Eons ago a Hollywood movie called “If It’s Tuesday, This Must Be Belgium” became popular. It starred Suzanne Pleshette, an attractive brunette who sounded as though her vocal cords had been dipped in dark chocolate. She traveled throughout Europe on a coach bus and found her one, true love. Today is Tuesday and the Lezovich family is on its way to Brussels aboard the Eurostar.
Hoar frost covers the ground and glistens in the trees, backlit by the sun as we zoom by a copse. The land appears as flat as Kansas cropland and much of it looks newly plowed. Some of the earth looks damp and wet as though a rainstorm recently swept through. We’re grateful that we’ve enjoyed sunny, dry weather since we arrived in England five days ago.
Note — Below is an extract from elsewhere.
Simulation summary

According to evGW0@r²SCAN, ScGe₂SbTe₅ (space group P3m1) (at 3 GPa) (remark: doubtful) has a calculated energy band gap of 0.35 eV. According to r2SCAN meta-GGA, Li2Ga2Se3S (space group Fmm2) has a calculated energy band gap of 2.19 eV. According to HSE12, ZnCN₂ (space group R3̄m) has a calculated energy band gap of 3.82 eV. Measurements on ZnCN2 (I-42d) find a band gap of 4.32 eV (indirect gap). At the HSE06 hybrid DFT level, Ga₂MgO₄ (space group Pnma) (+2.25% shear strain between [100] and [010]) shows a calculated energy band gap of 4.83 eV. According to r²SCAN0, AlLaSiO (space group P6₃mc) has a calculated energy band gap of 1.77 eV. According to HSE06 hybrid DFT, Mn₂S₃ (space group R3̄c) has a calculated energy band gap of 0.00 eV. According to HSE06 hybrid DFT, PdUAs₂ (space group P4/nmm) has a calculated energy band gap of 0.00 eV. At the HSE06+D3(BJ) level, C₇H₆N₄O (space group P1̄) shows a calculated energy band gap of 2.85 eV. According to WC, SnSc₂CdO₆ (space group R3) (-1% uniaxial strain along [0001]) has a calculated energy band gap of 2.63 eV. According to HSE06 hybrid DFT, body-centered cubic Al (at 5 GPa) has a calculated energy band gap of 0.00 eV. Measurements on Al (Fm-3m) at ambient pressure find a band gap of 0 eV (a metal, no gap). At the HSE06 hybrid DFT level, ordered AlGaS₂.₅Se₀.₅ (space group C2) (+1.5% biaxial strain in the (001) plane, other dimensions held) shows a calculated energy band gap of 2.00 eV. According to HSE06 hybrid DFT, CrFrS₂ (space group R3̄m) (spins tetrahedral) has a calculated energy band gap of 2.21 eV. At the sX-LDA level, Ga4NP3 (space group P3m1) (at 12 GPa) shows a calculated energy band gap of 0.00 eV. According to OFR2, IrSc₂Mg (space group P4/mmm) (-0.5% biaxial strain in the (110) plane) has a calculated energy band gap of 0.00 eV. At the HSE06 hybrid DFT level, CuNbN2 (space group R-3m) shows a calculated energy band gap of 1.28 eV. Measurements on it find an optical gap of 1.3 eV (optical absorption onset). At the vdW-DF level, Pb3ZnS2Se2 (space group P3m1) (remark: doubtful: it relaxed to a cell whose proportions differ from the given one's by over 8%) shows a calculated energy band gap of 1.09 eV.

Mikayla once confessed that she thought she would be able to see marine life as we took the Chunnel in 2009 from Paris to London. She expected to see fish all around as though the train traveled through an aquarium or a streaming bubble. I certainly can’t explain this feat of human engineering.
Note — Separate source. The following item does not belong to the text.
Simulation summary

Sc3Ni2In4 in P-6, Cd substituting for In (11-fold site), 1 in 12 by GGA-PBEsol → density of states within about 0.4 eV of the Fermi energy 0.453 states/eV per atom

In Brussels we take charge of our first house-sitting assignment. As the homeowners return to the USA over the Christmas holiday, we’ll care for their apartment and their dog. I can’t wait to meet Wendy. I imagine she’ll be a bundle of energy as she’s a cross between a beagle and a Jack Russell.
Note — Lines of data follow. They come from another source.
First-principles data

Formula, Symmetry, System, Method, Remark, Result, observed
Fe8Co7Ni intermetallic, "P4/mmm, #123", under biaxial strain of +1% in the (001) plane, vdW-DF-cx, -, density of states within about 0.4 eV of the Fermi level 0.823 states/eV per atom; spin polarisation near the Fermi level -60.09 %; largest spin moment on one atom 2.850 μB, -
MgTi4O8 (magnesium titanium oxide), "R-3m, #166", -, DFT-PBE, -, density of states within about 0.4 eV of the Fermi level 0.336 states/eV per atom, -
Ti3Hf2CrN6 (titanium hafnium chromium nitride), "P-6, #174", -, DFT-PBE, -, density of states within about 0.4 eV of the Fermi level 0.503 states/eV per atom, -
BaFe2Se3 (barium iron selenide), "Cmcm, #63", -, AM05, -, density of states within about 0.4 eV of the Fermi level 0.684 states/eV per atom, -
InSc5N5Sb, P3m1, -, DFT (LDA), -, density of states within about 0.4 eV of the Fermi level 0.187 states/eV per atom, -
TaV5N6 (tantalum vanadium nitride), "P-6m2, #187", -, vdW-DF-cx, -, density of states within about 0.4 eV of the Fermi level 0.178 states/eV per atom, -
CHfN2Ti2, "P3m1, #156", "under uniaxial strain of +3% in the [0001] direction, other dimensions fixed", DFT-PBE, -, "density of states within about 0.4 eV of the Fermi level 0.358 states/eV per atom; energy relative to the unstrained cell 13.37 meV/atom; uniaxial stress, positive in tension 13.23 GPa", -
delta3-MoN, -, under biaxial strain of -0.8% in the (0001) plane, DFT (r2SCAN), -, "density of states within about 0.4 eV of the Fermi level 0.365 states/eV per atom; energy relative to the unstrained cell 2.717 meV/atom; mean in-plane stress, positive in tension -5.112 GPa", -
YSc6N7 (yttrium scandium nitride), "R-3m, #166", under biaxial strain of -1.5% in the (0001) plane, DFT (LDA), -, density of states within about 0.4 eV of the Fermi level 0.048 states/eV per atom, -
Al4AsGa4N7, "Pm, #6", external pressure of 3 GPa, PBE+D3, -, density of states within about 0.4 eV of the Fermi level 0.054 states/eV per atom, -
Au2CuSn3, Cm, -, DFT-PBEsol, doubtful, density of states within about 0.4 eV of the Fermi level 0.375 states/eV per atom, -
PdCu7In4 intermetallic, "P-3m1, #164", "under uniaxial strain of +1% in the [11-20] direction, other dimensions fixed", DFT (r2SCAN), -, density of states within about 0.4 eV of the Fermi level 0.220 states/eV per atom, -
Pb3Ge13 (lead germanide), "P3m1, #156", +1.5% [1-100]/[0001] shear strain, LAK, -, density of states within about 0.4 eV of the Fermi level 0.128 states/eV per atom, -
TaSi2C3, Cm, -, optB88-vdW, -, density of states within about 0.4 eV of the Fermi level 0.284 states/eV per atom, -
HfVN2, P4/mmm, spins ferromagnetic, DFT (r2SCAN), -, density of states within about 0.4 eV of the Fermi level 0.394 states/eV per atom; spin polarisation near the Fermi level 49.52 %; largest spin moment on one atom 1.884 μB, -
CSi3Y5, "P63/mcm, #193", uniaxially strained by +3.6% along [1-100], DFT (r2SCAN), "doubtful: the average over energy may be far from the value at the Fermi level itself, and can even change the other way", density of states within about 0.4 eV of the Fermi level 0.501 states/eV per atom, -
CaCdCoAs2 (calcium cadmium cobalt arsenide), "I-4m2, #119", -, DFT-PBEsol, -, density of states within about 0.4 eV of the Fermi level 0.831 states/eV per atom; largest spin moment on one atom 1.338 μB, -
Ti5HfCN5, Cm, +1% uniaxial strain along [100], DFT-PBE, -, "density of states within about 0.4 eV of the Fermi level 0.367 states/eV per atom; energy relative to the unstrained cell 1.385 meV/atom; uniaxial stress, positive in tension 4.566 GPa", -
Zr6NbN7, R-3m, -, AM05, -, density of states within about 0.4 eV of the Fermi level 0.328 states/eV per atom, -
MoO2, Fd-3m, -, DFT (LDA), -, density of states within about 0.4 eV of the Fermi level 0.649 states/eV per atom, -
MnFe2Ni9 intermetallic, "P4/mmm, #123", "+3% equibiaxial strain in (110), other strain components zero", revPBE, -, density of states within about 0.4 eV of the Fermi level 0.805 states/eV per atom; spin polarisation near the Fermi level -41.55 %; largest spin moment on one atom 3.315 μB, -
Zr4Hf3N7 (zirconium hafnium nitride), "C2/m, #12", -, WC, -, density of states within about 0.4 eV of the Fermi level 0.298 states/eV per atom, -
NiPtCd2Al8 intermetallic, "P2/m, #10", -, DFT (r2SCAN), -, density of states within about 0.4 eV of the Fermi level 0.291 states/eV per atom, -
ordered Zr5Al0.5Ga0.5Pb3, "P-31m, #162", at the lattice parameters of Zr10AlGaSn6, DFT-PBEsol, -, density of states within about 0.4 eV of the Fermi level 0.587 states/eV per atom, -
Ba2LaCu3O7 (barium lanthanum copper oxide), "Pmmm, #47", under biaxial strain of -2% in the (001) plane, DFT (r2SCAN), -, "density of states within about 0.4 eV of the Fermi level 0.294 states/eV per atom; mean in-plane stress, positive in tension -6.095 GPa", -
orthorhombic B2Os, "Pmmn, #59", -, DFT (r2SCAN), -, density of states within about 0.4 eV of the Fermi level 0.200 states/eV per atom; melting point 2144 K, melting point 2140 K (roughly)
Al5ZnO8 (aluminum zinc oxide), "F-43m, #216", -, vdW-DF-C09, -, density of states within about 0.4 eV of the Fermi level 0.088 states/eV per atom, -
TiMo2NbS8 (titanium molybdenum niobium sulfide), "P3m1, #156", "+2% equibiaxial strain in (0001), other strain components zero", vdW-DF-C09, -, density of states within about 0.4 eV of the Fermi level 0.301 states/eV per atom, -
In5AlSb6 (indium aluminum antimonide), "Immm, #71", -, DFT-PBEsol, -, density of states within about 0.4 eV of the Fermi level 0.479 states/eV per atom, -
TiMo4Cr3N8 (titanium molybdenum chromium nitride), "P3m1, #156", external pressure of 6 GPa, optB86b-vdW, -, density of states within about 0.4 eV of the Fermi level 0.555 states/eV per atom, -
CMoSZr, "P-6m2, #187", "P-6m2-ordered, unlike-pair fraction 0%", DFT-PBEsol, -, density of states within about 0.4 eV of the Fermi level 0.526 states/eV per atom; energy relative to the P-6m2 order with 100% unlike pairs 40.27 meV/atom, -
HfMoSi, Pnma, -, AM05, -, density of states within about 0.4 eV of the Fermi level 0.431 states/eV per atom, -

In London we spent four nights at Albany Hotel, a B&B conveniently located in the Bloomsbury area. It lies only five minutes from the British Museum and the Underground station at Russell Square. Holborn and Euston stations are nearby, too. The Eurostar terminal is within walking distance, a relief as we’re doomed to haul assorted suitcases and backpacks.
Mrs. Walsh, the proprietress, busies herself in the kitchen as I slip in and ask how she enjoyed her day off. She spent most of Monday doing her shopping, she said, and she still hadn’t found her Christmas kairds.
“Kairds?” I ask.
“Yes, Christmas kairds,” she repeats. “You know.”
Then I realize she’s referring to those items popularized by Joyce Hall of Kansas City, Missouri, my hometown. In 1815, he founded the greeting card company called Hallmark.
I ask Mrs. Walsh how she and her husband of 28 years, Ferdinand, fared during the London Olympics.
“It was a disaster,” she says. She goes on to explain that the British media told everyone to stay home and they did. She lost business when her regular guests stayed away.
I assure her that everyone also stayed away during the Atlanta Olympics. We didn’t, however. Mike and I stayed in the city, waiting for a new addition to our family, our own pretty brunette, Mikayla.
For the next six months, the Lezovi will be cruising by land through Europe. S/V Happy Times lies safely at Mario’s Marina, Rio Dulce, Guatemala, awaiting our return in May.